3
votes

I'm using Spark 1.5.2 with Java, and I'm attempting to read in a parquet file that contains data that originated from a JSON file. I'm having difficulties figuring out how I should read in a field that originally contained nested JSON, but now is a WrappedArray<WrappedArray<String>>. I've looked through the Spark pages for reading in Parquet files, but none of the examples seemed to match what I was looking for. I did some searching, and found things that were close, but specific to scala.

Here is an example of the original JSON:

{"page_number":1,"id_groups":[{"ids":["60537"]},{"ids":["65766","7368815"]}]}

The field I'm having an issue reading in is the id_groups field. I read the parquet file in, and did a show. The schema looks like this:

StructField(id_groups,ArrayType(StructType(StructField(ids,ArrayType(StringType,true),true)),true),true))

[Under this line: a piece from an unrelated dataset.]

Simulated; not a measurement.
{"formula": "TlCaCeBr6", "space_group": "P-31c", "property": "refractive index and optical absorption", "method": {"name": "r²SCAN+U by independent particles, moved to HSE06's gap, without excitons, local fields, phonons or spin–orbit coupling", "program": "dft", "known_error": "We have no test on magnets, and in our tests on 54 other crystals with direct gaps over 1.2 eV, it missed the refractive index measured below the gap by 3% on average."}, "notes": ["Spin–orbit coupling, which is left out, splits a partly filled f shell, and may change the gap and this spectrum markedly.", "The onsets share the error of HSE06's gap. We have no test on such magnets, and in our tests on 44 magnetic insulators of 3d metals HSE06 missed the measured gap by 0.7 eV on average.", "The remaining notes are on the crystal's structure and ground state.", "In our tests on UO₂, CeO₂ and CeF₃, the gap in r²SCAN+U was about 1 to 3 eV too narrow (against the measured gaps in Chen and Kaltsoyannis, J. Phys. Chem. C 126, 11426, 2022; Lukens et al., Chemical Science, 2023; and Itoh et al., Journal of Luminescence, 2009).", "r²SCAN+U can choose the wrong magnetic order, or give one to a crystal that really has none."], "caution": "Some of these results are doubtful; see the notes after them.", "structure": {"cell": {"a": 7.563, "c": 14.025}, "sites": [["Tl", "2b", 0, 0, 0], ["Ca", "2c", "1/3", "2/3", 0.25], ["Ce", "2d", "2/3", "1/3", 0.25], ["Br", "12i", 0.0027, 0.3686, 0.1324]], "relaxed_in": "r²SCAN+U (U = 1 eV on Ce)", "starting_structure": "a calculated one from the Alexandria database"}, "values": {"refractive_index_at_long_wavelengths": 1.71, "electronic_permittivity": 2.92, "refractive_index_at_589_nm": 1.73, "refractive_index_at_589_nm_by_polarisation": {"across c": 1.74, "along c": 1.72}, "birefringence_at_long_wavelengths": 0.014, "birefringence_at_589_nm": 0.014, "abbe_number": 42, "onset_of_direct_absorption_at_1_per_μm_eV": 5.77, "onset_above_band_gap_eV": 1.25, "onset_of_direct_absorption_at_10_per_μm_eV": 7.0, "direct_absorption_at_589_nm_per_μm": 0, "efficiency_of_an_ideal_solar_cell_0.5_μm_thick_by_direct_absorption_percent": 0.0}, "ground_state": {"method": "r²SCAN+U", "program": "dft", "energy_above_hull_meV_per_atom": 25, "magnetic_order": "ferromagnetic", "kind_of_order_is_decided_in_this_method": false}, "notes_on_the_results": {"notes": ["Every transition is moved up by 2.46 eV, which makes the least direct gap 4.60 eV, as in HSE06. The band gap in HSE06 is 4.52 eV, and without phonons nothing is absorbed between the two.", "The transition across r²SCAN+U's least direct gap, at M, is forbidden or nearly so: its Kane energy 2|p|²/m is under 0.01 eV. The first transition at that point whose mean Kane energy is 1 eV or more lies 2.52 eV higher.", "Direct absorption that is under 1 per μm, but can still matter in a thick piece, begins at the least direct gap of 4.60 eV.", "Up to 12 eV, the mean ε₂, smoothed by 0.1 eV, has a peak of 5.1 at 8.1 eV.", "The shift exceeds the gap that it corrects, so the strength of the absorption near the edge is uncertain. Where that absorption is strong, the index is uncertain too, even at long wavelengths. In a magnet one shift for all transitions is crude, and those within an ion's own shell, which colour many such crystals, are missing. With Tl, spin–orbit coupling could lower the edge by anything from almost nothing to about 1.2 eV, and no value from this spectrum is corrected for that. If p, d or f levels of Tl form a band edge, spin–orbit coupling mixes them, which can brighten a weak or forbidden transition, though not one that parity forbids. r²SCAN+U misplaces the f levels of Ce, so the transitions from or to them are unreliable.", "The remaining notes are on the crystal's structure and ground state.", "The magnetic order is undecided, since the lowest states are too close to rank with confidence. The spins lie 7.6 Å or more apart and hardly couple, so they would be paramagnetic at all but the lowest temperatures."]}, "run_times": {"this_property": ["HSE06 single point with band energies (18 atoms, 12 k-points, bands at 2 k-points, spin-polarised): 5.8 min on 16 vCPUs (Intel Xeon).", "r²SCAN+U single point with independent-particle optics, 2 runs (18 atoms, 75 k-points, spin-polarised): 48 s (1 k-point for the optics, 73 empty bands) and 16 min (151 empty bands, k·p interpolation between the k-points) on 16 vCPUs (Intel Xeon).", "Together these used 6.1 vCPU-hours."]}}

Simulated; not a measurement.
{"material": "amorphous Nb₀.₉Mg₀.₁O₁.₄₃N₀.₆₁ on GaN", "family": "amorphous insulators on GaN and silicon carbide", "design": {"channel": "GaN", "host": "Nb", "guest": "Mg", "share": 0.1, "nitrogen": 0.3}, "what": "one periodic stack of amorphous Nb₀.₉Mg₀.₁O₁.₄₃N₀.₆₁ and GaN(0001), with two interfaces", "formula": "Ga120Mg4Nb33H18N145O58", "method": "Quenched from the melt with the learned potential PET-MAD, and partly relaxed in r²SCAN with the channel's inner planes held. The barriers use this stack's line-up, HSE06 edges for the channel, and dielectric-dependent PBE0 edges for the vibrating glass. The channel is two mirrored halves, whose backs are capped with hydrogen and face each other across a gap.", "check_against_measurements": {"summary": "Barriers for holes were compared with 18 photoemission values from three groups, mostly of simple oxides on GaN. A change of insulator within one group's values was 0.63 eV off, against 1.03 eV for predicting no change, but among the metal oxides alone it was hardly better than predicting no change. Barriers for electrons failed the same check (1.6 eV off, no better than no change), and oxynitrides, the interface's own dipole and the other properties are unchecked.", "properties": {"barrier for holes": {"bar": "missed, with an error in a change of 0.63 eV, where 0.5 was allowed and predicting no change gives 1.03", "least_change_taken_as_resolved": "0.65 eV"}}, "failed": {"barrier for electrons": "an error in a change of 1.63 eV, against a bar of 0.50 and 1.60 for predicting no change"}}, "known_limit": "Against 12 measured cases on GaN and SiC, ten of this method's conduction edges were within about 0.8 eV, as often high as low. MgO's was about 3 eV too low, and that of an oxide of Al and Ti 1.5 eV too high. So a change in the barrier for electrons between insulators was no better than predicting none.", "caveats": ["By our own rule, a cell is partly crystallised if its cations' strongest Bragg peak is over half a perfect crystal's. Glassy ones have 0.15 to 0.4 of it, and some lie between.", "The hybrid's gaps of these glasses can miss those of real films by about 2 eV either way. Silica's is 9.9 eV against a measured 8.9 (Afanas'ev and Stesmans, 2000), and MgO's barriers on GaN are 2.3 eV for holes and 0.1 for electrons, against a measured 1.2 and 2.8 (Supardan and colleagues, 2019)."], "quench_ps": 13.8, "partly_crystallised": false, "strongest_bragg_peak_of_the_cations": 0.279, "barriers_ev": {"electrons": -0.14, "holes": 0.267}, "r2scan_gap_at_one_k_point_ev": 2.273, "largest_force_left_ev_angstrom": 0.109, "structure_from_learned_potential": {"lattice_angstrom": [[9.567, 5.524, 0.0], [-9.567, 5.524, 0.0], [0.0, 0.0, 49.597]], "sites_fractional": [["Ga", 0.9991, 0.5008, 0.5653], ["Ga", 0.1656, 0.8353, 0.5662], ["Ga", 0.9995, 0.0013, 0.5671], ["Ga", 0.1643, 0.3357, 0.5649], ["Ga", 0.3311, 0.6678, 0.5654], ["Ga", 0.3352, 0.1659, 0.5653], ["Ga", 0.4955, 0.4968, 0.5649], ["Ga", 0.6627, 0.8296, 0.5657], ["Ga", 0.5004, 0.9983, 0.5659], ["Ga", 0.6664, 0.3317, 0.5637], ["Ga", 0.8308, 0.6685, 0.5651], ["Ga", 0.8306, 0.1617, 0.5676], ["N", 0.1637, 0.6687, 0.5524], ["N", 0.3335, 0.9987, 0.5525], ["N", 0.1684, 0.169, 0.5533], ["N", 0.3307, 0.5011, 0.5525], ["N", 0.4975, 0.8318, 0.5522], ["N", 0.4991, 0.3324, 0.5522], ["N", 0.6623, 0.6631, 0.5528], ["N", 0.8327, 0.9973, 0.5531], ["N",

I'm guessing that I need to create a schema for that field, but I can't figure out how to do that using the Spark Java API.

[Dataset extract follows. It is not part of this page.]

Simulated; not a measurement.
{"material": "Ga on GaP(001)", "family": "semiconductors under one contact", "design": {"semiconductor": "GaP", "face": "(001)", "contact": "Ga"}, "name": "Ga on GaP(001)", "semiconductor": "GaP", "semiconductor_face": "(001)", "contact": "Ga", "contact_structure": "α-gallium", "contact_space_group": "Cmce", "spin": "none, so any magnetic order is left out", "terminating_element": null, "segregated_element": null, "method": "Periodic cells of alternating semiconductor and contact, each with two interfaces and its own orientation of the contact, which takes the strain. The learned potential PET-MAD chose each cell's endings and arrangement. Our DFT code then relaxed all but the semiconductor's middle in r²SCAN (PAW, 480 eV). A barrier joins r²SCAN's Fermi level to the bulk's HSE06 band edges through the electrostatic potential in that middle, with spin–orbit coupling in the valence edge. It and the interface energy are means of the cell's two interfaces. The interface energy is against the bulk semiconductor and the strained contact, whose strain energy is the learned potential's, at the chemical potentials given, which are in the middle of any range that is left free, and against the pure element for any added atoms. That with no reservoir has each cell at the potentials that favour it least, of those that the two crystals allow. A relaxation has settled once its forces are under 0.12 eV/Å and the next step promises under 0.03 eV, or once they are under 0.35 eV/Å and two steps have gained under 0.03 eV.", "check_against_measurements": {"summary": "The calculated electron barriers were compared with 84 published values, for cleanly laid metals and a few silicides on 16 semiconductors, and their difference between two semiconductors under one contact was 0.42 eV off (root mean square), or 0.38 eV without two partly finished cases. Diamond, SiC, GaN and ZnO were then set aside, as their barriers had been 0.6 to 1.2 eV off in separate checks of changing the contact, and on the other eleven it was 0.30 eV off, against 0.58 eV for predicting none, with barriers that were 0.16 eV too low on average, and nearly 0.4 eV on ZnS, ZnTe and CdTe. The difference between two contacts on one III–V crystal was worse than predicting none, and so was that between two nitrides or other such compounds on Si or Ge. On Ge, counting a later comparison, six of the seven contacts that were calculated under 0.35 eV measure 0.49 to 0.60. The ordered alloys, InAs, GaSb, AlSb, AlP, BP, BAs, BeTe, CdSe, the polar faces of CdS, compound contacts on any of these but Si and Ge, hole barriers, interface energies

This post seemed promising (shows scala code creating a schema for nested data), but I don't know how to replicate something similar using Java.

spark-specifying-schema-for-nested-json

Any suggestions on how to read the id_groups data from the parquet file?

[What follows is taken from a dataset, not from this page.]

that, and its first barriers aren't those of the whole molecule. Whether a search finds such a form is partly chance, and can make similar precursors' binding differ by over 2 eV. The precursor's carbon has no sink in the model's main runs, so any that stays shuts the face, and limits the growth by assumption. A lack of deposition by the precursor alone, or a window's upper end, is therefore no sign that it's stable. In the other limit, if its carbon can also become graphite with no barrier, which may be too easy, the precursor alone first goes on depositing at 400 °C in rev-vdW-DF2. Only bare C atoms and chains become graphite, so any other fragments can jam the face, and delay that by over 100 K.", "rev-vdW-DF2": 923.0, "optB88-vdW": 898.0}, {"member": "δ-Ni₂Si(100)", "note": "No temperature can be given in RPBE. Perhaps lower in optB88-vdW. With shared crowding, 323 K. Any metal from the precursor by itself grows at this compound face's rates, though it would soon cover the face, so such growth may be false. The precursor's carbon has no sink in the model's main runs, so any that stays shuts the face, and limits the growth by assumption. A lack of deposition by the precursor alone, or a window's upper end, is therefore no sign that it's stable. In the other limit, if its carbon can also become graphite with no barrier, which may be too easy, the precursor alone first goes on depositing at 200 °C in rev-vdW-DF2. Only bare C atoms and chains become graphite, so any other fragments can jam the face, and delay that by over 100 K.", "rev-vdW-DF2": 473.0, "r²SCAN+rVV10": 548.0, "optB88-vdW": 323.0}], "agreement": {"margin": 25.0, "all methods": {"on_each_member's_sign": {"agree": 2, "disagree": 0}, "on_each_pair's_order": {"agree": 1, "disagree": 0}}, "optB88-vdW against rev-vdW-DF2": {"on_each_member's_sign": {"agree": 2, "disagree": 0}, "on_each_pair's_order": {"agree": 1, "disagree": 0}, "mean_difference": -87.5, "mean_absolute_difference_as_percent_of_the_mean_size": 12.5, "mean_absolute_difference_in_changes_between_members_as_percent_of_their_mean_size": 27.8}}}, {"quantity": "the lowest temperature at which one dose of the precursor by itself leaves a C atom a nm² in broken ligands, in K", "methods_and_checks": ["Our own mean-field simulations of thermal ALD on one face of the film, every 25 °C from 50 to 650 °C, with rate constants from plane-wave DFT: rev-vdW-DF2's structures and vibrations, and each functional's single points. Doses are 10 Pa of the precursor for 2 s and 100 Pa of each co-reactant for 10 s. optB88-vdW is close kin to rev-vdW-DF2, and RPBE has no dispersion, which can give a molecule a false barrier to landing. The model has only the film's own surface and buries free carbon only where a quantity says so, so it can miss the decomposition that ends a real window. It assumes that by-products never return, so that an uphill cycle can run, that a dose of Si or B limits itself, and that just one layer of a compound film can react in a cycle, and mixes freely. It also assumes that H and a co-reactant's own species don't crowd the precursor's, though in DFT's layers they do. Many windows rest on that, so a note gives rev-vdW-DF2's value with shared crowding where it differs. Each cycle has its own list of steps, whose choice can change a carbon-bearing precursor's growth hundreds of times, and decide whether there is any. A full layer can jam, since a step's products need their whole size in it, which can give a false lack of growth. Growth can be very sensitive to those sizes: making one residue 7% smaller cut one cycle's a hundredfold, and giving fragments that differ only in H their own sizes, in place of one, moved some onsets by over 200 K, in several functionals alike. Growth counts as the film's where it's near its composition, the precursor doesn't go on depositing with its residues, and no one foreign solid stays favoured, with over one atom a nm² of its foreign elements on the face, through all the doses (in unlimited growth, the precursor's). One usually is after some dose, so a real film may be impure. All four functionals put every checked deposition from a halide, a carbonyl or RuO4 too far uphill, by about half of its enthalpy's mean size, so a lack of growth, or etching, may be false even where they agree. This model missed our pass mark against published processes (70% of each outcome right, and temperatures within 50 K, better than guessing their median and 75% in order). So did an earlier version, whose cases guided its changes. It ran at its own doses, on flat faces, and is fitted to no case, but wasn't built blind to any. Growth counted, self-limited or not, at any temperature that the paper tried, unless one foreign solid stayed favoured. The figures are rev-vdW-DF2's. Its new cases are too few for a pass. Of 6 processes that grew the metal, it grew it in 3, but all of those are just old cases with one more dose. In 6 that grew an oxide or a nitride, it grew no metal, but nothing else either. For 7 precursors, its temperatures of decomposition were a mean 226 K from the published ones (43% of the absolute temperature; +162 K with its sign), or 123 K (24%; +37 K) if their carbon can become graphite, against 85 K for guessing their median. Many of the published ones are only upper bounds, and one is disputed. On the old cases, which are no test of the changes, it grew the metal in 19 of the 24 that did (RPBE in 4, and rev-vdW-DF2 in 1 if every adsorbate crowds every other), and wrongly in 3 of the 11 that didn't. It was off by 78 K (16%; +58 K) in 18 lowest reported temperatures of growth, against 47 K for guessing, and by 267 K (50%; +255 K) in 8 of decomposition, or 126 K (24%; +37 K) with graphite, against 86 K. Temperatures outside 50 to 650 °C count as those ends, and without graphite 9 of the 15 precursors didn't decompose below 650 °C. Most of the processes that grew the metal burn the ligands of Ru, Rh or Ir, and none confirms the model's growth from a chloride, or of a silicide or an aluminide."], "members": [{"member": "NiSi(111)", "note": "None up to 923 K in RPBE. Perhaps lower in rev-vdW-DF2. Any metal from the precursor by itself grows at this compound face's rates, though it would soon cover the face, so such growth may be false. As the precursor lands, a ligand already lets go of much of its hold on the metal, so its binding includes that, and its first barriers aren't those of the whole molecule. Whether a search finds such a form is partly chance, and can make similar precursors' binding differ by over 2 eV. The precursor's carbon has no sink in the model's main runs, so any that stays shuts the face, and limits the growth by assumption. A lack of deposition by the precursor alone, or a window's upper end, is therefore no sign that it's stable. In the other limit, if its carbon can also become graphite with no barrier, which may be too easy, the precursor alone first goes on depositing at 400 °C in rev-vdW-DF2. Only bare C atoms and chains become graphite, so any other fragments can jam the face, and delay that by over 100 K.", "rev-vdW-DF2": 323.0, "r²SCAN+rVV10": 348.0, "optB88-vdW": 348.0}, {"member": "δ-Ni₂Si(100)", "note": "None up to 923 K in RPBE. Perhaps lower in rev-vdW-DF2, r²SCAN+rVV10 and optB88-vdW. Any metal from the precursor by itself grows at this compound face's rates, though it would soon cover the face, so such growth may be false. The precursor's carbon has no sink in the model's main runs, so any that stays shuts the face, and limits the growth by assumption. A lack of deposition by the precursor alone, or a window's upper end, is therefore no sign that it's stable. In the other limit, if its carbon can also become graphite with no barrier, which may be too easy, the precursor alone first goes on depositing at 200 °C in rev-vdW-DF2. Only bare C atoms and chains become graphite, so any other fragments can jam the face, and delay that by over 100 K.", "rev-vdW-DF2": 323.0, "r²SCAN+rVV10": 323.0, "optB88-vdW": 323.0}], "agreement": {"margin": 25.0, "all methods": {"on_each_member's_sign": {"agree": 2, "disagree": 0}, "on_each_pair's_order": {"agree": 0, "disagree": 0, "too_close_to_tell": 1}}, "r²SCAN+rVV10 against rev-vdW-DF2": {"on_each_member's_sign": {"agree": 2, "disagree": 0}, "on_each_pair's_order": {"agree": 0, "disagree": 0, "too_close_to_tell": 1}, "mean_difference": 12.5, "mean_absolute_difference_as_percent_of_the_mean_size": 3.9, "mean_absolute_difference_in_changes_between_members_as_percent_of_their_mean_size": null}, "optB88-vdW against rev-vdW-DF2": {"on_each_member's_sign": {"agree": 2, "disagree": 0}, "on_each_pair's_order": {"agree": 0, "disagree": 0, "too_close_to_tell": 1}, "mean_difference": 12.5, "mean_absolute_difference_as_percent_of_the_mean_size": 3.9, "mean_absolute_difference_in_changes_between_members_as_percent_of_their_mean_size": null}}}, {"quantity": "the lowest temperature at which the precursor by itself goes on depositing if its carbon can also become graphite with no barrier, in K", "methods_and_checks": ["Our own mean-field simulations of thermal ALD on one face of the film, every 25 °C from 50 to 650 °C, with rate constants from plane-wave DFT: rev-vdW-DF2's structures and vibrations, and each functional's single points. Doses are 10 Pa of the precursor for 2 s and 100 Pa of each co-reactant for 10 s. optB88-vdW is close kin to rev-vdW-DF2, and RPBE has no dispersion, which can give a molecule a false barrier to landing. The model has only the film's own surface and buries free carbon only where a quantity says so, so it can miss the decomposition that ends a real window. It assumes that by-products never return, so that an uphill cycle can run, that a dose of Si or B limits itself, and that just one layer of a compound film can react in a cycle, and mixes freely. It also assumes that H and a co-reactant's own species don't crowd the precursor's, though in DFT's layers they do. Many windows rest on that, so a note gives rev-vdW-DF2's value with shared crowding where it differs. Each cycle has its own list of steps, whose choice can change a carbon-bearing precursor's growth hundreds of times, and decide whether there is any. A full layer can jam, since a step's products need their whole size in it, which can give a false lack of growth. Growth can be very sensitive to those sizes: making one residue 7% smaller cut one cycle's a hundredfold, and giving fragments that differ only in H their own sizes, in place of one, moved some onsets by over 200 K, in several functionals alike. Growth counts as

IntelliJ shows, while stepping through the code, that the id_groups field is a WrappedArray<WrappedArray<String>>.

1
As far as I understand you've been able to read the file, right? So the problem is how to select nested field? - zero323
Yes, you are correct - I am unsure how to read the data from the id_groups field. I'm not sure if this would be helpful or not, but IntelliJ shows that the data in the id_groups field is a WrappedArray<WrappedArray<String>>. - LeeWallen

1 Answers

0
votes

I found a way to read the data that originated from nested JSON, but I don't particularly like the way I did it.

DataFrame parquetData = sqlContext.read().parquet("/Users/leewallen/dev/spark_data/out/ParquetData");
parquetData.registerTempTable("pd");
DataFrame idGroupsDataFrame = sqlContext.sql("select id_groups.ids from pd");

List<String> idList = idGroupsDataFrame.javaRDD()
                                       .map((Function<Row, String>) row -> {
    List<String> ids = new ArrayList<>();
    List<WrappedArray<String>> wrappedArrayList = row.getList(0);
    java.util.Iterator<WrappedArray<String>> wrappedArrayIterator = wrappedArrayList.iterator();
    while (wrappedArrayIterator.hasNext()) {
        WrappedArray<String> idWrappedArray = wrappedArrayIterator.next();
        Iterator<String> stringIter = idWrappedArray.iterator();
        List<String> tempIds = new ArrayList<>();
        while (stringIter.hasNext()) {
            tempIds.add(stringIter.next());
        }

        ids.add(tempIds.stream()
                       .reduce((s1, s2) -> String.format("%s,%s", s1, s2))
                       .get());
    }

    return ids.stream()
              .reduce((s1, s2) -> String.format("%s|%s", s1, s2))
              .get();
}).collect();

idList.forEach(id -> System.out.println(id));

If the input data looks like this:

{"page_number":1,"id_groups":[{"ids":["60537"]},{"ids":["65766","7368815"]}]}

then the printed output looks like this:

60537|65766,7368815

If anyone has a better way to get the same result, then please let me know.